DevOps Engineer
Twenty
Location
Arlington, VA
Employment Type
Full time
Location Type
On-site
Department
Engineering
About the Role
We are seeking a DevOps Engineer / Software Engineer – Infrastructure focused on infrastructure and reliability to help design, build, and operate our application platform. This position is at the crossroads of software engineering, operations, and security. You will own core AWS infrastructure, drive observability and reliability improvements, and collaborate closely with product and backend teams. Common backgrounds for this role include DevOps Engineer, SRE, Platform Engineer, or Backend Engineer (Infrastructure).
About the Company
At Twenty, we're taking on one of the most critical challenges of our time: ensuring democracies prevail in the digital age. We develop revolutionary technologies that operate at the intersection of cyber and electromagnetic domains, where the speed and complexity of operations exceeds human cognition. Our team doesn't just solve problems – we deliver game-changing outcomes that directly improve national security. We're pragmatic optimists who know that while our mission of defending America and its allies is challenging, we can succeed.
What You’ll Do
Design, build, and operate AWS-based infrastructure.
Implement and maintain Infrastructure-as-Code for single-tenant and multi-tenant environments using Terraform.
Build and maintain deployment and environment automation (Ansible or similar).
Own and evolve CI/CD pipelines.
Design, implement, and refine observability: metrics, logs, traces, dashboards, and alerting.
Partner with application teams on architecture decisions, performance tuning, and operational readiness.

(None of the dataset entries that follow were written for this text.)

{"formula": "tetragonal VPt12In3", "sg": "#123", "case": "(110)-oriented surface", "xc": "ML-DFT (r2SCAN)", "adsorption energy of CO by r2SCAN [eV]": -1.94}
{"formula": "hexagonal ordered Mg0.25Hg0.75", "sg": "#194", "case": "(10-10)-oriented surface", "xc": "an ML model of the study of adsorption in HSE06 (starting from r2SCAN's structures)", "adsorption energy of F by HSE06 [eV]": -0.90}
{"formula": "rhombohedral Hf5Ga2Sn3", "sg": "#166", "case": "(01-12)-oriented surface", "xc": "ML-RPBE", "adsorption energy of O by RPBE [eV]": -2.19}
{"formula": "triclinic LaNbO4", "sg": "#2", "case": "(001)-oriented surface", "xc": "ML-BEEF-vdW, on RPBE's structures", "adsorption energy of H by BEEF-vdW [eV]": 1.14}
{"formula": "tetragonal VAu", "sg": "#129", "case": "(100)-oriented surface", "xc": "ML-DFT (r2SCAN)", "adsorption energy of H by r2SCAN [eV]": -0.62}
{"formula": "tetragonal Ti2Ir5CuPt2", "sg": "#127", "case": "(201)-oriented surface", "xc": "ML-RPBE", "adsorption energy of O by RPBE [eV]": -0.47}
{"formula": "monoclinic Cr5Ti2O12", "sg": "#12", "case": "(10-1)-oriented surface", "xc": "ML-RPBE", "adsorption energy of O by RPBE [eV]": 1.25}
{"formula": "TaV5B4", "sg": "C2/m", "case": "(100) surface", "xc": "an ML model of the study of adsorption in HSE06+D4 (starting from r2SCAN's structures)", "adsorption energy of H by HSE06+D4 [eV]": -1.47}
{"formula": "C18H12N2S2", "sg": "C2", "case": "(010) surface", "xc": "an ML model of the study of adsorption in HSE06+D4 (starting from r2SCAN+rVV10's structures)", "adsorption energy of CO by HSE06+D4 [eV]": -0.26}
{"formula": "hexagonal PtHg", "sg": "#194", "case": "(11-20)-oriented surface", "xc": "an ML model of the study of adsorption in HSE06 (starting from r2SCAN's structures)", "adsorption energy of S by HSE06 [eV]": -0.65}
{"formula": "orthorhombic LaTa4S8", "sg": "#64", "case": "(100)-oriented surface", "xc": "ML-BEEF-vdW, on RPBE's structures", "adsorption energy of S by BEEF-vdW [eV]": -0.84}
{"formula": "cubic VCrMnGe", "sg": "#216", "case": "(110)-oriented surface", "xc": "ML-BEEF-vdW, on RPBE's structures", "adsorption energy of H by BEEF-vdW [eV]": -0.81}
{"formula": "orthorhombic K3Pd5Ag", "sg": "#74", "case": "(101)-oriented surface", "xc": "an ML model of the study of adsorption in HSE06 (starting from r2SCAN's structures)", "adsorption energy of H by HSE06 [eV]": -0.86}
{"formula": "trigonal Ba2IrGa6", "sg": "#164", "case": "(01-12)-oriented surface", "xc": "ML-RPBE", "adsorption energy of S by RPBE [eV]": -1.61}
{"formula": "tetragonal TaNi15Ag4", "sg": "#123", "case": "(115)-oriented surface", "xc": "an ML model of the study of adsorption in HSE06+D4 (starting from r2SCAN's structures)", "adsorption energy of H by HSE06+D4 [eV]": -0.94}
{"formula": "Ba3Y3AgPbN2", "sg": "P1", "case": "(010) surface", "xc": "an ML model of the study of adsorption in HSE06+D4 (starting from r2SCAN's structures)", "adsorption energy of OH by HSE06+D4 [eV]": -2.17}
{"formula": "trigonal Sc25Ta6Ti9N40", "sg": "#143", "case": "(0001)-oriented surface", "xc": "ML-RPBE", "adsorption energy of N by RPBE [eV]": 0.04}
{"formula": "orthorhombic KIrPtPbAs", "sg": "#44", "case": "(110)-oriented surface", "xc": "ML-RPBE", "adsorption energy of N by RPBE [eV]": 0.72}
{"formula": "monoclinic La6Sb3P2Te", "sg": "#12", "case": "(100)-oriented surface", "xc": "an ML model of the study of adsorption in HSE06 (starting from r2SCAN's structures)", "adsorption energy of H by HSE06 [eV]": 0.11}
{"formula": "rhombohedral Bi5As6", "sg": "#166", "case": "(0001)-oriented surface", "xc": "ML-RPBE", "adsorption energy of COOH by RPBE [eV]": 0.31}
{"formula": "orthorhombic SrPd", "sg": "#63", "case": "(010)-oriented surface", "xc": "an ML model of the study of adsorption in HSE06+D4 (starting from r2SCAN's structures)", "adsorption energy of F by HSE06+D4 [eV]": -2.06}
{"formula": "monoclinic CaCo3Bi2", "sg": "#12", "case": "(20-1)-oriented surface", "xc": "ML-DFT (r2SCAN)", "adsorption energy of F by r2SCAN [eV]": -1.74}
{"formula": "cubic Ca3Ni4Al4", "sg": "#217", "case": "(100)-oriented surface", "xc": "ML-DFT (r2SCAN)", "adsorption energy of O by r2SCAN [eV]": -2.60}
{"formula": "ZrRh2GaSb2", "sg": "P-42m", "case": "(001) surface", "xc": "ML-RPBE", "adsorption energy of C by RPBE [eV]": 3.38}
# Neural-network predictions for materials that may not exist

We ran ML-r2SCAN+rVV10 on CuLa$_2$CsTe$_4$ in C222 (at 300 K) and found that its isotopically pure lattice thermal conductivity is 1.19 W/(m K).
When CsErO2 in R-3m (at 300 K) is calculated with ML-r2SCAN, the isotopically pure lattice thermal conductivity is 7.0 W/(m K).
We ran ML-r2SCAN on Ag$_3$Cr$_4$MgHf$_4$S$_{16}$ in P2 (temperature: 300) and found that its mean lattice thermal conductivity with one isotope of each element at 300 K by the Boltzmann equation in r2SCAN is 1.52 W/(m K).
We ran ML-r2SCAN on Li2Y2FeS5 in Cm (at 300 K) and found that its isotopically pure lattice thermal conductivity is 2.44 W/(m K).
When stannite CdCu$_2$GeS$_4$ is calculated with ML-r2SCAN, the mean lattice thermal conductivity with one isotope of each element at 300 K by the Boltzmann equation in r2SCAN is 5.1 W/(m K).
We ran ML-r2SCAN+rVV10 on TeSb$_2$O$_6$ in C2/m (at 300 K) and found that its isotopically pure lattice thermal conductivity is 4.9 W/(m K).
We ran ML-r2SCAN on KCdAlP2 in P3m1 (temperature: 300) and found that its mean lattice thermal conductivity with one isotope of each element at 300 K by the Boltzmann equation in r2SCAN is 3.8 W/(m K).
When Sc$_3$Cu$_5$Te$_6$Ir$_2$S$_4$ in Cm (at 300 K) is calculated with ML-r2SCAN, the isotopically pure lattice thermal conductivity is 1.75 W/(m K).
We ran ML-r2SCAN+U on Cs2CoAlO4 in P-1 (at 300 K) and found that its isotopically pure lattice thermal conductivity is 1.57 W/(m K).
We ran ML-r2SCAN+rVV10 on SnZnAg$_2$TeSe$_3$ in Cm (at 300 K) and found that its isotopically pure lattice thermal conductivity is 0.76 W/(m K).
We ran ML-r2SCAN on Be$_2$Mg$_2$TeSe$_2$S in P-1 and found that its mean lattice thermal conductivity with one isotope of each element at 300 K by the Boltzmann equation in r2SCAN is 12.6 W/(m K).
When K2BaMgI6 in Cmc21, #36 (at 300 kelvin) is calculated with ML-r2SCAN, the isotopically pure lattice thermal conductivity is 0.246 W/(m K).
We ran ML-r2SCAN on Sn3AsP3 in Pnma (temperature: 300) and found that its mean lattice thermal conductivity with one isotope of each element at 300 K by the Boltzmann equation in r2SCAN is 13.5 W/(m K).
When SrBa$_6$Br$_{14}$ in R-3 (at 300 K) is calculated with ML-r2SCAN, the isotopically pure lattice thermal conductivity is 0.49 W/(m K).
When NaTa(AsO4)2 in C2/m (at 300 K) is calculated with ML-r2SCAN, the isotopically pure lattice thermal conductivity is 1.99 W/(m K).
When Lu$_4$Si$_3$O$_{12}$ in P1 (at 300 K) is calculated with ML-r2SCAN, the isotopically pure lattice thermal conductivity is 3.5 W/(m K).
When Be$_9$Hg$_2$Te$_9$ in P3m1 (at 300 K) is calculated with ML-r2SCAN, the isotopically pure lattice thermal conductivity is 13.8 W/(m K).
When LiSbO2 in P63/mmc (temperature: 300) is calculated with ML-r2SCAN, the mean lattice thermal conductivity with one isotope of each element at 300 K by the Boltzmann equation in r2SCAN is 4.4 W/(m K).
We ran ML-r2SCAN on Al$_4$SiC$_4$ in P6$_3$mc (at 300 K) and found that its isotopically pure lattice thermal conductivity is 27.3 W/(m K).
We ran ML-r2SCAN on PbSrSiO$_4$ in P2$_1$2$_1$2$_1$ (at 300 K) and found that its isotopically pure lattice thermal conductivity is 1.61 W/(m K).
We ran ML-r2SCAN on TiGeO$_4$ in I4$_1$/amd and found that its mean lattice thermal conductivity with one isotope of each element at 300 K by the Boltzmann equation in r2SCAN is 5.1 W/(m K).
When ZnSiO$_3$ in R-3m is calculated with ML-r2SCAN, the mean lattice thermal conductivity with one isotope of each element at 300 K by the Boltzmann equation in r2SCAN is 8.9 W/(m K).
We ran ML-r2SCAN+rVV10 on C$_{18}$H$_{18}$SiSn in P-1 (temperature: 300) and found that its mean lattice thermal conductivity with one isotope of each element at 300 K by the Boltzmann equation in r2SCAN is 1.21 W/(m K).
We ran ML-r2SCAN+rVV10 on SnCdAg$_2$Te$_3$S in Cm (at 300 K) and found that its isotopically pure lattice thermal conductivity is 0.67 W/(m K).
When GaCd$_2$AgTe$_4$ in I-42m (at 300 K) is calculated with ML-r2SCAN+rVV10, the isotopically pure lattice thermal conductivity is 2.01 W/(m K).
When SrRa$_3$Se$_4$ in Cmmm (at 300 K) is calculated with ML-r2SCAN+rVV10, the isotopically pure lattice thermal conductivity is 3.6 W/(m K).
When MgHgS2 in R3m (at 300 K) is calculated with ML-r2SCAN+rVV10, the isotopically pure lattice thermal conductivity is 2.51 W/(m K).
We ran ML-r2SCAN on MgB4O7 in P42nm (temperature: 300) and found that its mean lattice thermal conductivity with one isotope of each element at 300 K by the Boltzmann equation in r2SCAN is 25.4 W/(m K).
We ran ML-r2SCAN+rVV10 on SrAuScSe3 in Cmcm (at 300 K) and found that its isotopically pure lattice thermal conductivity is 1.10 W/(m K).
When Ta$_2$Ca$_3$O$_8$ in I4$_1$/a (at 300 K) is calculated with ML-r2SCAN, the isotopically pure lattice thermal conductivity is 1.91 W/(m K).
We ran ML-r2SCAN on ZnB3N3Te in C2/c and found that its mean lattice thermal conductivity with one isotope of each element at 300 K by the Boltzmann equation in r2SCAN is 21.7 W/(m K).
We ran ML-r2SCAN+rVV10 on Cd$_4$HgS$_5$ in I-4m2 (at 300 K) and found that its isotopically pure lattice thermal conductivity is 1.91 W/(m K).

Q: What does ML-HSE06 + spin-orbit coupling give for the In0.25Ga0.75As0.1875P0.8125/Al0.25Ga0.75As0.75Sb0.25 interface on GaP(001) (remark: this method failed a lab check)?
A: The hole barrier from the first layer into the second is -0.72 eV.

Task: estimate the ML-HSE06 + spin-orbit coupling result for ZnSe/In0.25Ga0.75As0.0625P0.9375 on GaP(001) (remark: this method failed a lab check).
Answer: hole barrier from the first layer into the second -0.39 eV

Task: estimate the ML-HSE06 + spin-orbit coupling result for the AlAsP (P fraction 0.25)/GaAs0.3125P0.4375Sb0.25 interface on GaAs(001) (remark: this method failed a lab check).
Answer: hole barrier from the first layer into the second -0.85 eV

Task: estimate the ML-HSE06 + spin-orbit coupling result for the AlGaAs (Al fraction 0.125)/AlAsP (P fraction 0.25) interface on GaAs0.6875P0.3125(001) (remark: this method failed a lab check).
Answer: hole barrier from the first layer into the second 0.67 eV

Task: estimate the ML-HSE06 + spin-orbit coupling result for In0.25Al0.75N/Al0.0625Ga0.9375N on GaN(0001) (remark: this method failed a lab check).
Answer: hole barrier from the first layer into the second -0.11 eV

Q: What does ML-HSE06 + spin-orbit coupling give for the Al0.0625Ga0.9375As0.5625Sb0.4375/AlGaSb (Al fraction 0.5) interface on InAs0.9375Sb0.0625(001) (remark: this method failed a lab check)?
A: The hole barrier from the first layer into the second is 0.10 eV.

Q: What does ML-HSE06 + spin-orbit coupling give for the In0.5Al0.0625Ga0.4375As/ZnMgSe (Zn fraction 0.1875) interface on AlSb(001) (remark: this method failed a lab check)?
A: The hole barrier from the first layer into the second is 1.52 eV.

Q: What does ML-HSE06 + spin-orbit coupling give for the GaP/GaAsP (P fraction 0.4375) interface on Ge(001) (remark: this method failed a lab check)?
A: The hole barrier from the first layer into the second is -0.15 eV.

Task: estimate the ML-HSE06 + spin-orbit coupling result for In0.75Al0.25P/Al0.25Ga0.75As0.625Sb0.375 on InAs0.875P0.125(001) (remark: this method failed a lab check).
Answer: hole barrier from the first layer into the second -0.65 eV

Task: estimate the ML-HSE06 + spin-orbit coupling result for Hg0.6875Zn0.3125Se0.125Te0.875/Hg0.375Cd0.625S0.3125Te0.6875 on CdTe(001) (remark: this method failed a lab check).
Answer: hole barrier from the first layer into the second 0.25 eV

Task: estimate the ML-HSE06 + spin-orbit coupling result for the InGaP (In fraction 0.375)/AlGaAs (Al fraction 0.125) interface on GaAs(110) (remark: this method failed a lab check).
Answer: hole barrier from the first layer into the second -0.38 eV

Q: What does ML-HSE06 + spin-orbit coupling give for Al0.25Ga0.75As/In0.3125Ga0.6875As0.9375P0.0625 on InP(001) (remark: this method failed a lab check)?
A: The hole barrier from the first layer into the second is -0.03 eV.

Q: What does ML-HSE06 + spin-orbit coupling give for the SiGe (Ge fraction 0.3125)/Si0.4375Ge0.46875Sn0.09375 interface on Ge(110) (remark: this method failed a lab check)?
A: The hole barrier from the first layer into the second is -0.20 eV.

Task: estimate the ML-HSE06 + spin-orbit coupling result for the AlInAs (Al fraction 0.125)/Zn0.3125Mg0.6875S0.875Te0.125 interface on GaAs(110) (remark: this method failed a lab check).
Answer: hole barrier from the first layer into the second 1.73 eV

Task: estimate the ML-HSE06 + spin-orbit coupling result for the GaPSb (Sb fraction 0.625)/InGaAs (In fraction 0.875) interface on GaAs(001) (remark: this method failed a lab check).
Answer: hole barrier from the first layer into the second 0.33 eV

Task: estimate the ML-HSE06 + spin-orbit coupling result for Al0.8125Ga0.1875Sb/In0.3125Al0.6875As0.25Sb0.75 on InP(001) (remark: this method failed a lab check).
Answer: hole barrier from the first layer into the second 0.05 eV

Task: estimate the ML-HSE06 + spin-orbit coupling result for the In0.25Al0.0625Ga0.6875Sb/InGaAs (In fraction 0.25) interface on CdS0.5Te0.5(001) (remark: this method failed a lab check).
Answer: hole barrier from the first layer into the second 0.32 eV

Task: estimate the ML-HSE06 + spin-orbit coupling result for the InAlN (In fraction 0.125)/GaN interface on ZnO(0001) (remark: this method failed a lab check).
Answer: hole barrier from the first layer into the second -0.43 eV

Q: What does ML-HSE06 + spin-orbit coupling give for the InGaAs (In fraction 0.1875)/GaAs interface on InP(001) (remark: this method failed a lab check)?
A: The hole barrier from the first layer into the second is -0.06 eV.

Q: What does ML-HSE06 + spin-orbit coupling give for the In0.625Al0.375As0.5Sb0.5/AlGaSb (Al fraction 0.375) interface on In0.0625Al0.9375Sb(001) (remark: this method failed a lab check)?
A: The hole barrier from the first layer into the second is -0.26 eV.

Q: What does ML-HSE06 + spin-orbit coupling give for the InAsP (P fraction 0.375)/AlGaSb (Al fraction 0.375) interface on InAs(001) (remark: this method failed a lab check)?
A: The hole barrier from the first layer into the second is -0.56 eV.

Q: What does ML-HSE06 + spin-orbit coupling give for In0.6875Al0.3125P/Ge on GaAs(110) (remark: this method failed a lab check)?
A: The hole barrier from the first layer into the second is -1.07 eV.

Q: What does ML-HSE06 + spin-orbit coupling give for the InGaP (In fraction 0.9375)/In0.125Ga0.875As0.375Sb0.625 interface on GaAs(001) (remark: this method failed a lab check)?
A: The hole barrier from the first layer into the second is -1.14 eV.

Task: estimate the ML-HSE06 + spin-orbit coupling result for the Hg0.4375Mg0.5625S0.375Se0.625/ZnS0.25Se0.0625Te0.6875 interface on MgSe0.875Te0.125(001) (remark: this method failed a lab check).
Answer: hole barrier from the first layer into the second -0.90 eV

Task: estimate the ML-HSE06 + spin-orbit coupling result for the GaP/AlAsP (P fraction 0.9375) interface on Zn0.4375Mg0.5625S(110) (remark: this method failed a lab check).
Answer: hole barrier from the first layer into the second 0.57 eV

Task: estimate the ML-HSE06 + spin-orbit coupling result for Al0.875Ga0.125N/Cd0.0625Zn0.9375O on GaN(0001) (remark: this method failed a lab check).
Answer: hole barrier from the first layer into the second -0.59 eV

Q: What does ML-HSE06 + spin-orbit coupling give for the CdSTe (Te fraction 0.25)/MgSeTe (Te fraction 0.1875) interface on In0.3125Al0.6875As(001) (remark: this method failed a lab check)?
A: The hole barrier from the first layer into the second is 0.43 eV.

Q: What does ML-HSE06 + spin-orbit coupling give for the HgZnSe (Hg fraction 0.1875)/In0.5625Ga0.4375As0.625P0.375 interface on GaSb(001) (remark: this method failed a lab check)?
A: The hole barrier from the first layer into the second is -0.44 eV.

Task: estimate the ML-HSE06 + spin-orbit coupling result for the GaAsSb (Sb fraction 0.5625)/MgS interface on MgS0.1875Se0.8125(001) (remark: this method failed a lab check).
Answer: hole barrier from the first layer into the second 2.54 eV

Q: What does ML-HSE06 + spin-orbit coupling give for the InGaAs (In fraction 0.8125)/In0.25Al0.75As0.8125Sb0.1875 interface on InP(001) (remark: this method failed a lab check)?
A: The hole barrier from the first layer into the second is 0.22 eV.

Q: What does ML-HSE06 + spin-orbit coupling give for the ZnCdSe (Zn fraction 0.5625)/ZnCdTe (Zn fraction 0.4375) interface on CdSe0.5Te0.5(001) (remark: this method failed a lab check)?
A: The hole barrier from the first layer into the second is -0.45 eV.

Q: What does ML-HSE06 + spin-orbit coupling give for the In0.6875Al0.3125As0.875P0.125/GaAsSb (Sb fraction 0.8125) interface on InP(001) (remark: this method failed a lab check)?
A: The hole barrier from the first layer into the second is -0.87 eV.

{"formula": "YB₁₂ (110) on top of Ca₂Pt₃O₈ (0001)", "xc": "ML-r2SCAN+rVV10 with HSE06 band edges", "remark": "this method failed a lab check", "hole barrier [eV]": 1.66}
{"formula": "NbIr (110) on top of BeO (10-10)", "xc": "ML-r2SCAN+rVV10 with HSE06 band edges", "remark": "this method failed a lab check", "hole barrier [eV]": 4.72}
{"formula": "P-421c Pd4Se(100) on C2221 BaNb2O6(021)", "xc": "ML-r2SCAN+rVV10 with HSE06 band edges", "remark": "this method failed a lab check", "hole barrier [eV]": 3.44}
{"formula": "PrMg (110) on top of BiOCl (001)", "xc": "ML-r2SCAN+rVV10 with HSE06 band edges", "remark": "this method failed a lab check; 4f levels left out", "hole barrier [eV]": 3.61}
{"formula": "MgB₂ (10-10) on top of ZnGa₂O₄ (110)", "xc": "ML-r2SCAN+rVV10 with HSE06 band edges", "remark": "this method failed a lab check", "hole barrier [eV]": 3.87}
{"formula": "ScNi₂ (100) on top of ferroelectric orthorhombic ZrO₂ (100)", "xc": "ML-r2SCAN+rVV10 with HSE06 band edges", "remark": "this method failed a lab check", "hole barrier [eV]": 4.44}
{"formula": "I4/mmm Pt2Si(101) on Fm-3m SrS(100)", "xc": "ML-r2SCAN+rVV10 with HSE06 band edges", "remark": "this method failed a lab check", "hole barrier [eV]": 1.98}
{"formula": "MgB₂ (10-11) on top of Cu₂HgGeS₄ (110)", "xc": "ML-r2SCAN+rVV10 with HSE06 band edges", "remark": "this method failed a lab check", "hole barrier [eV]": 0.78}
{"formula": "P6/mmm NbAu2(10-11) on F-43m GaP(111)B", "xc": "ML-r2SCAN+rVV10 with HSE06 band edges", "remark": "this method failed a lab check", "hole barrier [eV]": 0.78}
{"formula": "NbP (101) on top of RbLuS₂ (0001)", "xc": "ML-r2SCAN+rVV10 with HSE06 band edges", "remark": "this method failed a lab check", "hole barrier [eV]": 0.20}
{"formula": "AuSn₄ (010) on top of BeP₂ (110)", "xc": "ML-r2SCAN+rVV10 with HSE06 band edges", "remark": "this method failed a lab check", "hole barrier [eV]": 0.71}
{"formula": "C2/c Pd5B2(100) on I4/mmm Ba3In2O6(001), fit 2", "xc": "ML-r2SCAN+rVV10 with HSE06 band edges", "remark": "this method failed a lab check", "hole barrier [eV]": 2.23}
{"formula": "Pnma Ni2Ge(001) on Cmce BaSiN2(010)", "xc": "ML-r2SCAN+rVV10 with HSE06 band edges", "remark": "this method failed a lab check", "hole barrier [eV]": 0.89}
{"formula": "NiAl (110) on top of KMgF₃ (100)", "xc": "ML-r2SCAN+rVV10 with HSE06 band edges", "remark": "this method failed a lab check", "hole barrier [eV]": 5.81}
{"formula": "LuS (100) on top of FeP₂ (101)", "xc": "ML-r2SCAN+rVV10 with HSE06 band edges", "remark": "this method failed a lab check", "hole barrier [eV]": 0.75}
{"formula": "ScPd₃ (100) on top of MoO₃ (100)", "xc": "ML-r2SCAN+rVV10 with HSE06 band edges", "remark": "this method failed a lab check", "hole barrier [eV]": 3.07}
{"formula": "Y₃Ge₄ (001) on top of La₂O₂S (0001)", "xc": "ML-r2SCAN+rVV10 with HSE06 band edges", "remark": "this method failed a lab check", "hole barrier [eV]": 3.21}
{"formula": "CrSb (10-10) on top of rhombohedral GeTe (11-20)", "xc": "ML-r2SCAN+rVV10 with HSE06 band edges", "remark": "this method failed a lab check", "hole barrier [eV]": 0.12}
{"formula": "LaMg (100) on top of NiBr₂ (0001)", "xc": "ML-r2SCAN+rVV10 with HSE06 band edges", "remark": "this method failed a lab check", "hole barrier [eV]": 2.29}
{"formula": "PdAs₂ (111) on top of BAs (110)", "xc": "ML-r2SCAN+rVV10 with HSE06 band edges", "remark": "this method failed a lab check", "hole barrier [eV]": 0.34}
{"formula": "CuS (0001) on top of NaBr (100)", "xc": "ML-r2SCAN+rVV10 with HSE06 band edges", "remark": "this method failed a lab check", "hole barrier [eV]": 3.60}
{"formula": "TaB₂ (10-11) on top of CuGaO₂ (01-12)", "xc": "ML-r2SCAN+rVV10 with HSE06 band edges", "remark": "this method failed a lab check", "hole barrier [eV]": 1.60}
{"formula": "Ir (100) on top of KO (111)", "xc": "ML-r2SCAN+rVV10 with HSE06 band edges", "remark": "this method failed a lab check", "hole barrier [eV]": 0.97}
{"formula": "Mo₂C (010) on top of CuRhO₂ (01-12)", "xc": "ML-r2SCAN+rVV10 with HSE06 band edges", "remark": "this method failed a lab check", "hole barrier [eV]": 1.06}
{"formula": "Pd (111) on top of vacancy-ordered double perovskite K₂PdBr₆ (110), coincidence cell 3", "xc": "ML-r2SCAN+rVV10 with HSE06 band edges", "remark": "this method failed a lab check", "hole barrier [eV]": 1.22}
{"formula": "CoAl (100) on top of InSe (0001) (P-6m2), coincidence cell 2", "xc": "ML-r2SCAN+rVV10 with HSE06 band edges", "remark": "this method failed a lab check", "hole barrier [eV]": 0.56}
{"formula": "ZrRu (110) on top of Sr₃V₂O₈ (01-12)", "xc": "ML-r2SCAN+rVV10 with HSE06 band edges", "remark": "this method failed a lab check", "hole barrier [eV]": 4.58}
{"formula": "HfN (100) on top of BaZrO₃ (100)", "xc": "ML-r2SCAN+rVV10 with HSE06 band edges", "remark": "this method failed a lab check", "hole barrier [eV]": 4.53}
{"formula": "Ir₃Ge₇ (110) on top of NiSi₃P₄ (100)", "xc": "ML-r2SCAN+rVV10 with HSE06 band edges", "remark": "this method failed a lab check", "hole barrier [eV]": 0.35}
{"formula": "Pnma TiSi(001) on P63mc InN(0001)A", "xc": "ML-r2SCAN+rVV10 with HSE06 band edges", "remark": "this method failed a lab check", "hole barrier [eV]": 1.45}
{"formula": "Pt (111) on top of K₂MgH₄ (001)", "xc": "ML-r2SCAN+rVV10 with HSE06 band edges", "remark": "this method failed a lab check", "hole barrier [eV]": 2.74}
{"formula": "P6422 TaSi2(10-10) on I4/mcm Ba3SiO5(001)", "xc": "ML-r2SCAN+rVV10 with HSE06 band edges", "remark": "this method failed a lab check", "hole barrier [eV]": 2.63}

Contribute to security and governance: IAM policies, network security, secrets management, and security scanning.
Document systems, patterns, and runbooks so others can operate and extend the platform reliably.
Must Haves
Experience administering infrastructure and operating applications deployed on AWS.
Experience using Terraform to manage single-tenant and multi-tenant systems.
-
Strong instincts and practical experience with:
IP networking (VPCs, routing, subnets, proxies, DNS).
Network security (security groups, NACLs, firewalls).
PKI management (TLS certificates, CAs, mTLS, certificate lifecycle).
Should Have
Experience with Ansible or another deployment automation/configuration management framework.
Experience with GitHub Actions or another CI/CD platform (GitLab CI/CD, CircleCI, etc.).
-
Experience working on reliability projects, such as:
Setting up alert management tools and on-call practices.
Debugging failures in distributed systems.
-
Experience setting up observability and operations programs, including:
Collecting and representing telemetry in Grafana (dashboards, panels, alerts).
Instrumenting applications using OpenTelemetry or other log/metric/trace aggregation frameworks.
Experience managing PostgreSQL databases in production (backups, migrations, performance, monitoring).
Experience managing a pub/sub or queue technology, such as NATS, RabbitMQ, Kafka, AWS SQS, or Google Pub/Sub.
Familiarity with secrets management (AWS SSM/Secrets Manager, Vault, or similar).
Nice to Have
Experience or strong interest in cybersecurity (threat modeling, hardening, secure defaults).
Proficiency in Python or another scripting language for tooling and automation.
Experience operating a security scanning tool, such as Trivy (or similar vulnerability/container scanners).
Experience or interest working with large datasets (performance, storage trade-offs, retention policies).
Experience managing graph databases, such as Neo4j, AWS Neptune, or similar.
Experience designing or contributing to runbooks and internal platform documentation for non-infrastructure teams.